1) Split the given dataset into train and test datasets(mostly 70:30 or 75:25)
2) Let us take a  random set of values of K(in K-NN) using trial and error method.
 All of them should be odd numbers. Let them be denoted as {set_of_values_for_K}
3) Divide the train dataset(both X and Y components) into 'k' folds(parts). 
Let us name them as fold_1,fold_2,fold_3,.....fold_k
4)stage 1: Keep fold_1 as CV dataset and the remaining folds combinedly as training dataset.
 Train the mode using this train dataset and make predictions on the CV dataset(fold_1). 
 Compute the train error and CV error.
stage 2: Keep fold_2 as CV dataset and the remaining folds combinedly as training dataset. 
Train the mode using this train dataset and make predictions on the CV dataset(fold_2).
 Compute the train error and CV error.
.
.
.
stage k: Keep fold_k as CV dataset and the remaining folds combinedly as training dataset.
 Train the mode using this train dataset and make predictions on the CV dataset(fold_k). 
 Compute the train error and CV error.

Now compute the average of all the train errors and let us denote it as average_train_error.
Now compute the average of all the CV errors and let us denote it as average_cv_error.

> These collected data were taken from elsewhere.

| compound | functional | remark | result |
|---|---|---|---|
| AlGaAs₂(100) [zincblende (110)]/ScNbO₄(110) stack | ML-r2SCAN+rVV10 with HSE06 band edges | - | valence band discontinuity ΔEv (positive if higher in AlGaAs₂) 3.82 eV |
| Cu₃NbS₄(110)/PbS(100) stack | ML-r2SCAN+rVV10 with HSE06 band edges | - | valence band discontinuity ΔEv (positive if higher in Cu₃NbS₄) -0.68 eV |
| AgBr(100)/Y₂O₃(110) stack | ML-r2SCAN+rVV10 with HSE06 band edges | - | valence band discontinuity ΔEv (positive if higher in AgBr) 1.68 eV |
| Pm-3m K3OI(100) on I4/mmm K2HgO2(001) | ML-r2SCAN+rVV10 with HSE06 band edges | - | valence band discontinuity ΔEv (positive if higher in K₃OI) 1.31 eV |
| InGaO₃(101̄2)/RbHoO₂(101̄1) stack, lattice match 4 | ML-r2SCAN+rVV10 with HSE06 band edges | 4f levels left out | valence band discontinuity ΔEv (positive if higher in InGaO₃) -1.24 eV |
| I41/amd YPO4(110) on I-42d AgGaTe2(103) | ML-r2SCAN+rVV10 with HSE06 band edges | - | valence band discontinuity ΔEv (positive if higher in YPO₄) -3.98 eV |
| CaSe(100)/CuGaS₂(101) stack | ML-r2SCAN+rVV10 with HSE06 band edges | - | valence band discontinuity ΔEv (positive if higher in CaSe) -0.20 eV |
| InSb(110)/TaON(100) stack, lattice match 2 | ML-r2SCAN+rVV10 with HSE06 band edges | - | valence band discontinuity ΔEv (positive if higher in InSb) 2.60 eV |
| Fm-3m NaF(100) on Pm-3m BaSnO3(110) | ML-r2SCAN+rVV10 with HSE06 band edges | - | valence band discontinuity ΔEv (positive if higher in NaF) -2.24 eV |
| GaAs(110)/PbSe(100) stack | ML-r2SCAN+rVV10 with HSE06 band edges | - | valence band discontinuity ΔEv (positive if higher in GaAs) -0.05 eV |
| LaSeF(0001)/rhombohedral InSe(0001) stack | ML-r2SCAN+rVV10 with HSE06 band edges | - | valence band discontinuity ΔEv (positive if higher in LaSeF) 0.86 eV |
| MgNb₂O₆(100)/rhombohedral Al₂O₃(0001) stack | ML-r2SCAN+rVV10 with HSE06 band edges | - | valence band discontinuity ΔEv (positive if higher in MgNb₂O₆) -0.79 eV |
| c-BN(110)/BaF₂(110) stack | ML-r2SCAN+rVV10 with HSE06 band edges | - | valence band discontinuity ΔEv (positive if higher in BN) 3.21 eV |
| P-3m1 MgO2H2(0001) on F-43m InAs(110) | ML-r2SCAN+rVV10 with HSE06 band edges | - | valence band discontinuity ΔEv (positive if higher in MgO₂H₂) -0.73 eV |
| NaTmS₂(101̄4)/CuPN₂(110) stack | ML-r2SCAN+rVV10 with HSE06 band edges | 4f levels left out | valence band discontinuity ΔEv (positive if higher in NaTmS₂) -0.44 eV |
| I-42d MgGeP2(001) on P-3m1 La2O2S(01-11) | ML-r2SCAN+rVV10 with HSE06 band edges | - | valence band discontinuity ΔEv (positive if higher in MgGeP₂) 1.63 eV |
| SrCN₂(112̄0)/La₂Si₂O₇(011) stack | ML-r2SCAN+rVV10 with HSE06 band edges | - | valence band discontinuity ΔEv (positive if higher in SrCN₂) 1.61 eV |
| RbCl(100)/NiCl₂(0001) stack | ML-r2SCAN+rVV10 with HSE06 band edges | - | valence band discontinuity ΔEv (positive if higher in RbCl) 1.13 eV |
| hexagonal ZnS(101̄0) [4H polytype]/hexagonal Si₃N₄(0001) stack | ML-r2SCAN+rVV10 with HSE06 band edges | - | valence band discontinuity ΔEv (positive if higher in ZnS) -0.31 eV |
| CaO(100)/SiGe(110) stack | ML-r2SCAN+rVV10 with HSE06 band edges | - | valence band discontinuity ΔEv (positive if higher in CaO) -2.77 eV |
| hexagonal Si₃N₄(101̄0)/PbS(100) stack, lattice match 2 | ML-r2SCAN+rVV10 with HSE06 band edges | - | valence band discontinuity ΔEv (positive if higher in Si₃N₄) -1.79 eV |
| Ba₂ZnN₂(001)/BaS(100) stack | ML-r2SCAN+rVV10 with HSE06 band edges | - | valence band discontinuity ΔEv (positive if higher in Ba₂ZnN₂) 1.42 eV |
| MgAl₂O₄(100)/cubic C(111) stack | ML-r2SCAN+rVV10 with HSE06 band edges | - | valence band discontinuity ΔEv (positive if higher in MgAl₂O₄) -2.09 eV |
| KH(100)/NaBr(100) stack | ML-r2SCAN+rVV10 with HSE06 band edges | - | valence band discontinuity ΔEv (positive if higher in KH) 1.27 eV |
| Pnna BiTaO4(010) on Pn-3m Cu2O(110) | ML-r2SCAN+rVV10 with HSE06 band edges | - | valence band discontinuity ΔEv (positive if higher in BiTaO₄) -2.09 eV |
| RbHoO₂(101̄4)/La₂TiO₅(100) stack | ML-r2SCAN+rVV10 with HSE06 band edges | 4f levels left out | valence band discontinuity ΔEv (positive if higher in RbHoO₂) 0.38 eV |
| Cs₂HgO₂(110)/ZnSe(100) stack | ML-r2SCAN+rVV10 with HSE06 band edges | - | valence band discontinuity ΔEv (positive if higher in Cs₂HgO₂) -1.06 eV |
| KBr(110)/WSe₂(0001) stack | ML-r2SCAN+rVV10 with HSE06 band edges | - | valence band discontinuity ΔEv (positive if higher in KBr) -1.61 eV |
| NdOCl(001)/TlErS₂(0001) stack | ML-r2SCAN+rVV10 with HSE06 band edges | 4f levels left out | valence band discontinuity ΔEv (positive if higher in NdOCl) -3.93 eV |
| K₂HgO₂(001)/SnO₂(100) stack, lattice match 2 | ML-r2SCAN+rVV10 with HSE06 band edges | - | valence band discontinuity ΔEv (positive if higher in K₂HgO₂) 2.73 eV |
| ZnSe₂(100)/SrZn₂P₂(0001) stack | ML-r2SCAN+rVV10 with HSE06 band edges | - | valence band discontinuity ΔEv (positive if higher in ZnSe₂) -0.44 eV |
| R-3m RbLaO2(0001) on P63/mmc GaSe(0001) | ML-r2SCAN+rVV10 with HSE06 band edges | - | valence band discontinuity ΔEv (positive if higher in RbLaO₂) 0.95 eV |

Learned estimates of DFT results for materials that may not exist (not first-principles results).

[ML-r2SCAN with HSE06 band edges] Cu2InLuO4 in P6_3cm, substitutional Ce on the Lu site (CeLu) (remark: further charges may be stable): charge-state transition level (+/0) referenced to the VBM = 1.4 eV
[ML-r2SCAN with HSE06 band edges] Mg2O7V2 in C2/m, substitutional Mo on the vanadium site (Mo_V) (remark: further charges may be stable): charge-state transition level (+/0) referenced to the VBM = 3.3 eV
[ML-r2SCAN with HSE06 band edges] Mg2O7Ta2 in C2/m, interstitial O (O_i) (remark: further charges may be stable): charge-state transition level (+/0) referenced to the VBM = 1.2 eV
[ML-hybrid DFT (HSE06)] double perovskite MgNd2O6Ti, Ti-site vacancy (VTi) (remark: further charges may be stable; 4f levels left out): charge-state transition level (+/0) referenced to the VBM = 1.3 eV
[ML-r2SCAN with HSE06 band edges] CaNb(BO3)2 in R-3, Si on B's site (remark: further charges may be stable): charge-state transition level (+/0) referenced to the VBM = 1.3 eV
[ML-hybrid DFT (HSE06)] Ca2O4Zr in Pbam, substitutional vanadium on the Zr site (remark: further charges may be stable): charge-state transition level (+/0) referenced to the VBM = 1.9 eV
[ML-hybrid DFT (HSE06)] Sr2TiO4 in I4/mmm, interstitial Sr (remark: further charges may be stable): charge-state transition level (+/0) referenced to the VBM = 3.6 eV
[ML-r2SCAN+rVV10 with HSE06 band edges] AgIn2PTe2 in I-4m2, In on the Ag site (InAg) (remark: further charges may be stable): charge-state transition level (+/0) referenced to the VBM = 0.7 eV
[ML-r2SCAN with HSE06 band edges] N2SnSr in Pna2_1, substitutional Pt on the Sr site (PtSr) (remark: further charges may be stable): charge-state transition level (+/0) referenced to the VBM = 0.9 eV
[ML-hybrid DFT (HSE06)] Ca3ZrSi2O9 in P21/c, F on O's site (remark: further charges may be stable): charge-state transition level (+/0) referenced to the VBM = 5.4 eV
[ML-r2SCAN with HSE06 band edges] CdPSTl in R3m, substitutional In on the Cd site (InCd) (remark: further charges may be stable): charge-state transition level (+/0) referenced to the VBM = 0.9 eV
[ML-r2SCAN with HSE06 band edges] Mg3ZnO4 in Pmmm, C on O's site (remark: further charges may be stable): charge-state transition level (+/0) referenced to the VBM = 1.9 eV
[ML-r2SCAN with HSE06 band edges] Al2CaO4 in P6_3, substitutional Pt on the Al site (PtAl) (remark: further charges may be stable): charge-state transition level (+/0) referenced to the VBM = 2.8 eV
[ML-r2SCAN with HSE06 band edges] O2Si in P4_2/mnm, substitutional F on the O site (FO) (remark: further charges may be stable): charge-state transition level (+/0) referenced to the VBM = 6.5 eV
[ML-DD-RSH-CAM] MgS in Fm-3m, interstitial Mg (Mg_i) (remark: further charges may be stable): charge-state transition level (+/0) referenced to the VBM = 4.1 eV
[ML-hybrid DFT (HSE06)] ZnS in R3m, interstitial Zn (remark: further charges may be stable): charge-state transition level (+/0) referenced to the VBM = 2.4 eV
[ML-hybrid DFT (HSE06)] CaAs2O6 in P-31m, interstitial As (remark: further charges may be stable): charge-state transition level (+/0) referenced to the VBM = 4.8 eV
[ML-hybrid DFT (HSE06)] ordered Cd0.75Zn0.25S in P-43m, substitutional Ge on the Zn site (GeZn) (remark: further charges may be stable): charge-state transition level (+/0) referenced to the VBM = 1.6 eV
[ML-r2SCAN+rVV10 with HSE06 band edges] InS3Sb in Pnma, substitutional Sn on the In site (SnIn) (remark: further charges may be stable): charge-state transition level (+/0) referenced to the VBM = 1.6 eV
[ML-r2SCAN+rVV10 with HSE06 band edges] Cu2S4W in I-42m, substitutional Co on the Cu site (CoCu) (remark: further charges may be stable): charge-state transition level (+/0) referenced to the VBM = 0.4 eV
[ML-hybrid DFT (HSE06)] Ba2GaGeN in P21/m, interstitial H (remark: further charges may be stable): charge-state transition level (+/0) referenced to the VBM = 0.4 eV
[ML-r2SCAN+rVV10 with HSE06 band edges] LiAlSi2As4 in I-4, Pd on Li's site (remark: further charges may be stable): charge-state transition level (+/0) referenced to the VBM = 0.5 eV
[ML-r2SCAN+rVV10 with HSE06 band edges] BrPaTe4 in P-1, Br-site vacancy (VBr) (remark: further charges may be stable): charge-state transition level (+/0) referenced to the VBM = 0.6 eV
[ML-r2SCAN with HSE06 band edges] ordered Cd0.5Zn0.5GeP2 in I-4, substitutional O on the P site (OP) (remark: further charges may be stable): charge-state transition level (+/0) referenced to the VBM = 0.7 eV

5) For each value in {set_of_values_for_K}, repeat step 4 and
   compute the average_train_error and average_cv_error.  
6) Build a graph with K values on X-xis and Errors on Y-axis and plot both the average_train_error 
 and average_cv_error associated with each value in {set_of_values_for_K} and whichever value of 'K' 
 yields low average_train_error and average_cv_error, that is considered as an optimal 'K(hyperparameter in KNN)
7) Now build an optimal model using the train data with the optimal 'K' value obtained and
 then make predictions on the test data and compute the performance metrics.


Suppose if you have a math exam or any other subject. You revise and solve the problem from textbook (Dtrain). 
Now you want to check your knowledge whether you have confidence for tomorrow exam or not. 
In order to do that you take other problems like workbooks and solve the problem (Dcv). Then you appear for the exam (Dtest).
So, you see when you solve the math problem or other subject from textbook and workbooks, 
you have observed that there wont be same questions between textbook and workbooks. In a similar fashion, 
Dtrain and Dcv data never overlap each other. For the exam test, who knows what questions can come, it is unseen (Dtest). 
For pratical purpose, we consider Dtest, Dtrain, Dcv never be same in order to increase your confidence of your model for further unseen data.